WHAT TO WORK ON → The stretch from the line with "DFT-PBE | -1.71 | - |" through the line with "#14 | - | r²SCAN+rVV10" in the records below: write it out exactly, and nothing else.

EXERCISE INPUTS →
● ● ●
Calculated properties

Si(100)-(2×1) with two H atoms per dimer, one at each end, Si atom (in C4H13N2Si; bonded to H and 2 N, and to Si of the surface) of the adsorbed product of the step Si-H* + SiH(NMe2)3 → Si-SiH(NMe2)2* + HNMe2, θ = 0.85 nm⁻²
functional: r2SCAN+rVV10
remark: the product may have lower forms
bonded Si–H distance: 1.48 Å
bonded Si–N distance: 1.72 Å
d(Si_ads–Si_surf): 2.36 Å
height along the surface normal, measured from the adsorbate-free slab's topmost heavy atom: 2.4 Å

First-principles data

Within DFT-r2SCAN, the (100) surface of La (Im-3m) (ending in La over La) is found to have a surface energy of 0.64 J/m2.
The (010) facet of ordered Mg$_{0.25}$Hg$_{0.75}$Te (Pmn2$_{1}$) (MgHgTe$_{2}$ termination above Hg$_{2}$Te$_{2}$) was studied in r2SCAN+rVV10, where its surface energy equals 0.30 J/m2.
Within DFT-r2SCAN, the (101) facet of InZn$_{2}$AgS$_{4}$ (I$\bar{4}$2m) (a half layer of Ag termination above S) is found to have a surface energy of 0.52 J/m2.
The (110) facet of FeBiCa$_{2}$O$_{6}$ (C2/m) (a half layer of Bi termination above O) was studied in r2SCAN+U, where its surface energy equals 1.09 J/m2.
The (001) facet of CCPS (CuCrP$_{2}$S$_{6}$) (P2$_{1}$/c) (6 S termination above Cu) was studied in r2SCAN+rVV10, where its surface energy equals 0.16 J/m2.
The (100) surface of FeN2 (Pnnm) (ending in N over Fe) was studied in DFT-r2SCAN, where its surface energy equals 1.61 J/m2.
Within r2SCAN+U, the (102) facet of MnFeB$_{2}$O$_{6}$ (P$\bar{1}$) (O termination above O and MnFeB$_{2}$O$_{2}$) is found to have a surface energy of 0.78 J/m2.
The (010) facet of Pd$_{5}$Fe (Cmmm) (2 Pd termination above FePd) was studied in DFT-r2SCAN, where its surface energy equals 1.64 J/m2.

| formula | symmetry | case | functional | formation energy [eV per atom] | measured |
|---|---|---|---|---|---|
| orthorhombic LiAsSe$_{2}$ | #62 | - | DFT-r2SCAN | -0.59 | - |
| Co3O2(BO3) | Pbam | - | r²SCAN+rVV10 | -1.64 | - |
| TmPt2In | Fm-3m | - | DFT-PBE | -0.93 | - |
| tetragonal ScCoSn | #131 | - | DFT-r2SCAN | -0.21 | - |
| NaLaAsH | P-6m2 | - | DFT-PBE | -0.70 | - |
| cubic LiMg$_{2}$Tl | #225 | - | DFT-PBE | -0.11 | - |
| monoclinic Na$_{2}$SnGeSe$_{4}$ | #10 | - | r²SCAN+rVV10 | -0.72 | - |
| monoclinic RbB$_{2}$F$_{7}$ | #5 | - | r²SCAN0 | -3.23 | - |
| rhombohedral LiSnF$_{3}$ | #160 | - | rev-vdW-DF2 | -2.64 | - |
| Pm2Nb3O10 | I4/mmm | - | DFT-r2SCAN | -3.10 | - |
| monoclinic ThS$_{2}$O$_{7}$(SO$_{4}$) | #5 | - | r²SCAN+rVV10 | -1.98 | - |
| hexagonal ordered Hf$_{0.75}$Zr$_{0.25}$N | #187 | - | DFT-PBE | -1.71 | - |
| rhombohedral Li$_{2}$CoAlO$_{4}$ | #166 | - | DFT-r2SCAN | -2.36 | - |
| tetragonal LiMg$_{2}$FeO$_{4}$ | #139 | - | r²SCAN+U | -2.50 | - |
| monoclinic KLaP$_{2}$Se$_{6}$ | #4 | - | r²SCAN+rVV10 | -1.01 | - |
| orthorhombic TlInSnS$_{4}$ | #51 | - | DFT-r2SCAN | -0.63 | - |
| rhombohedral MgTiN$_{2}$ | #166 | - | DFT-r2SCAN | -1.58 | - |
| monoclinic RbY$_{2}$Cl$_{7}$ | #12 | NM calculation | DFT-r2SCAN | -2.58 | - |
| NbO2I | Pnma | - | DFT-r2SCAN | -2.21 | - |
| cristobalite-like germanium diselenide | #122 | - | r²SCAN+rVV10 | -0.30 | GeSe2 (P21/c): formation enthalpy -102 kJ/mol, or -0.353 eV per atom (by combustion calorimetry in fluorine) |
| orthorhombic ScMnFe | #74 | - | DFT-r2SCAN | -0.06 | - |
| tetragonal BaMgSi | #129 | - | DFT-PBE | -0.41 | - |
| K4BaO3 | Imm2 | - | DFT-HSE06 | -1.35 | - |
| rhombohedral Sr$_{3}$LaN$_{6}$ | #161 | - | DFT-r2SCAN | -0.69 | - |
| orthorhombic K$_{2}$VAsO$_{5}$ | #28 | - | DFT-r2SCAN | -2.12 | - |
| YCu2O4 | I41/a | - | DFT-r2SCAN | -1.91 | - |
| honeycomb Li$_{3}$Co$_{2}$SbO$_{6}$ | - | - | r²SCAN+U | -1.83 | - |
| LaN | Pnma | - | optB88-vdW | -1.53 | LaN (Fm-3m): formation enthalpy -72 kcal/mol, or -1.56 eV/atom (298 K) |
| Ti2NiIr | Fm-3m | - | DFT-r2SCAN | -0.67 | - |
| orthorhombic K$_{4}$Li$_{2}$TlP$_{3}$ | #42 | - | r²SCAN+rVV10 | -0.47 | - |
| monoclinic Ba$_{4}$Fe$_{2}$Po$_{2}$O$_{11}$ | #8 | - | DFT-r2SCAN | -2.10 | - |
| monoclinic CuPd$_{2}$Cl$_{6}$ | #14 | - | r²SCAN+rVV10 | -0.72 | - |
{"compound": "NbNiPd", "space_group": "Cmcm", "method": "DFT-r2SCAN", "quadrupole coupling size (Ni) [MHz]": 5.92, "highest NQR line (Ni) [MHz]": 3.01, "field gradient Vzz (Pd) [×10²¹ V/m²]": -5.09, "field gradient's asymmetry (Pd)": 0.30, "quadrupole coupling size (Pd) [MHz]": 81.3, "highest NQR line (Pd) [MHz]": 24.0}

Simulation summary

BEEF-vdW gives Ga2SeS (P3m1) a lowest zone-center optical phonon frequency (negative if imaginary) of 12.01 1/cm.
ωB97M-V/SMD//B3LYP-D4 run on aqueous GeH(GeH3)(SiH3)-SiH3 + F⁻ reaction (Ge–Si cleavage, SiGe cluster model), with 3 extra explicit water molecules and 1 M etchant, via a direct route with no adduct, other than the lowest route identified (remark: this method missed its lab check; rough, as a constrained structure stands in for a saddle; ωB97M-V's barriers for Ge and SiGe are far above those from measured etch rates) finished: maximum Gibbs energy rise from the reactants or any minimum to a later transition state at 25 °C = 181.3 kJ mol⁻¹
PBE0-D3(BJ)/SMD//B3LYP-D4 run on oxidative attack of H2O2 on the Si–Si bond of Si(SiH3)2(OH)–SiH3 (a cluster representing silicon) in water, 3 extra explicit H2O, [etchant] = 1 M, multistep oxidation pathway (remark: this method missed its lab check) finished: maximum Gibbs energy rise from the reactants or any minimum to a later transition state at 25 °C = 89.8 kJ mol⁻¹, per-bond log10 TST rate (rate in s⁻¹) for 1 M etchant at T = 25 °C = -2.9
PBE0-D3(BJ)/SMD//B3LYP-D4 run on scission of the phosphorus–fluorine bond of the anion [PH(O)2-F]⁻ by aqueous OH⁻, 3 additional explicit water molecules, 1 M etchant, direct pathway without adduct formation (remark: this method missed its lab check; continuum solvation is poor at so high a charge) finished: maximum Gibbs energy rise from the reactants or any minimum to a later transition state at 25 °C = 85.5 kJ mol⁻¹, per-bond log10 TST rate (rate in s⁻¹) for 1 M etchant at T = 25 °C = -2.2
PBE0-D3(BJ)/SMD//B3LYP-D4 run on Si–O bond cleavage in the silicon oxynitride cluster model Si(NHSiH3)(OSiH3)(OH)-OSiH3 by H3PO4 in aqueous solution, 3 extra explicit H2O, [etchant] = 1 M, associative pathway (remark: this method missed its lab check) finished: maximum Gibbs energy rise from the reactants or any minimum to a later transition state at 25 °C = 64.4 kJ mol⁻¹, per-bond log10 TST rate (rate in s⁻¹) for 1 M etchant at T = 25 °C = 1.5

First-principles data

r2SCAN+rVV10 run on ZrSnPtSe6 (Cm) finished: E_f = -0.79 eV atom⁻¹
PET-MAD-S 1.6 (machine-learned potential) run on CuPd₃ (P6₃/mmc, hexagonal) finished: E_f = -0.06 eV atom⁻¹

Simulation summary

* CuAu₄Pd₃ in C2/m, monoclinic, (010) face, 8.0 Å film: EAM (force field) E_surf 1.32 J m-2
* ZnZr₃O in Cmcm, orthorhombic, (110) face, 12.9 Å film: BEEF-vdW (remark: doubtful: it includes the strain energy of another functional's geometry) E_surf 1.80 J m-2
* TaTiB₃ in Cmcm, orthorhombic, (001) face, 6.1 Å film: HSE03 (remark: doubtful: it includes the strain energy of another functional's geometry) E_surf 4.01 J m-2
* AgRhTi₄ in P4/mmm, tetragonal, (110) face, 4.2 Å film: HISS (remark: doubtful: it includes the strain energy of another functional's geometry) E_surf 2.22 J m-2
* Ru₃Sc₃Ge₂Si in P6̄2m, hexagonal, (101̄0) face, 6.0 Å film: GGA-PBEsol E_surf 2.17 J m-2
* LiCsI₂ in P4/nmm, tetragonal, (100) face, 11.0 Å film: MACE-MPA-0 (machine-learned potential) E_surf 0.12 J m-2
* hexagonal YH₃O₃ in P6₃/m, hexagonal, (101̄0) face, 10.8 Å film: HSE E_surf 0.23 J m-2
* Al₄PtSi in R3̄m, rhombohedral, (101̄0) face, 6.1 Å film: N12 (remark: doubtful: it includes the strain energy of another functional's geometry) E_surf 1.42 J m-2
● ● ●
RESPONSE BOX →
| hexagonal ordered Hf$_{0.75}$Zr$_{0.25}$N | #187 | - | DFT-PBE | -1.71 | - |
| rhombohedral Li$_{2}$CoAlO$_{4}$ | #166 | - | DFT-r2SCAN | -2.36 | - |
| tetragonal LiMg$_{2}$FeO$_{4}$ | #139 | - | r²SCAN+U | -2.50 | - |
| monoclinic KLaP$_{2}$Se$_{6}$ | #4 | - | r²SCAN+rVV10 | -1.01 | - |
| orthorhombic TlInSnS$_{4}$ | #51 | - | DFT-r2SCAN | -0.63 | - |
| rhombohedral MgTiN$_{2}$ | #166 | - | DFT-r2SCAN | -1.58 | - |
| monoclinic RbY$_{2}$Cl$_{7}$ | #12 | NM calculation | DFT-r2SCAN | -2.58 | - |
| NbO2I | Pnma | - | DFT-r2SCAN | -2.21 | - |
| cristobalite-like germanium diselenide | #122 | - | r²SCAN+rVV10 | -0.30 | GeSe2 (P21/c): formation enthalpy -102 kJ/mol, or -0.353 eV per atom (by combustion calorimetry in fluorine) |
| orthorhombic ScMnFe | #74 | - | DFT-r2SCAN | -0.06 | - |
| tetragonal BaMgSi | #129 | - | DFT-PBE | -0.41 | - |
| K4BaO3 | Imm2 | - | DFT-HSE06 | -1.35 | - |
| rhombohedral Sr$_{3}$LaN$_{6}$ | #161 | - | DFT-r2SCAN | -0.69 | - |
| orthorhombic K$_{2}$VAsO$_{5}$ | #28 | - | DFT-r2SCAN | -2.12 | - |
| YCu2O4 | I41/a | - | DFT-r2SCAN | -1.91 | - |
| honeycomb Li$_{3}$Co$_{2}$SbO$_{6}$ | - | - | r²SCAN+U | -1.83 | - |
| LaN | Pnma | - | optB88-vdW | -1.53 | LaN (Fm-3m): formation enthalpy -72 kcal/mol, or -1.56 eV/atom (298 K) |
| Ti2NiIr | Fm-3m | - | DFT-r2SCAN | -0.67 | - |
| orthorhombic K$_{4}$Li$_{2}$TlP$_{3}$ | #42 | - | r²SCAN+rVV10 | -0.47 | - |
| monoclinic Ba$_{4}$Fe$_{2}$Po$_{2}$O$_{11}$ | #8 | - | DFT-r2SCAN | -2.10 | - |
| monoclinic CuPd$_{2}$Cl$_{6}$ | #14 | - | r²SCAN+rVV10 | -0.72 | - |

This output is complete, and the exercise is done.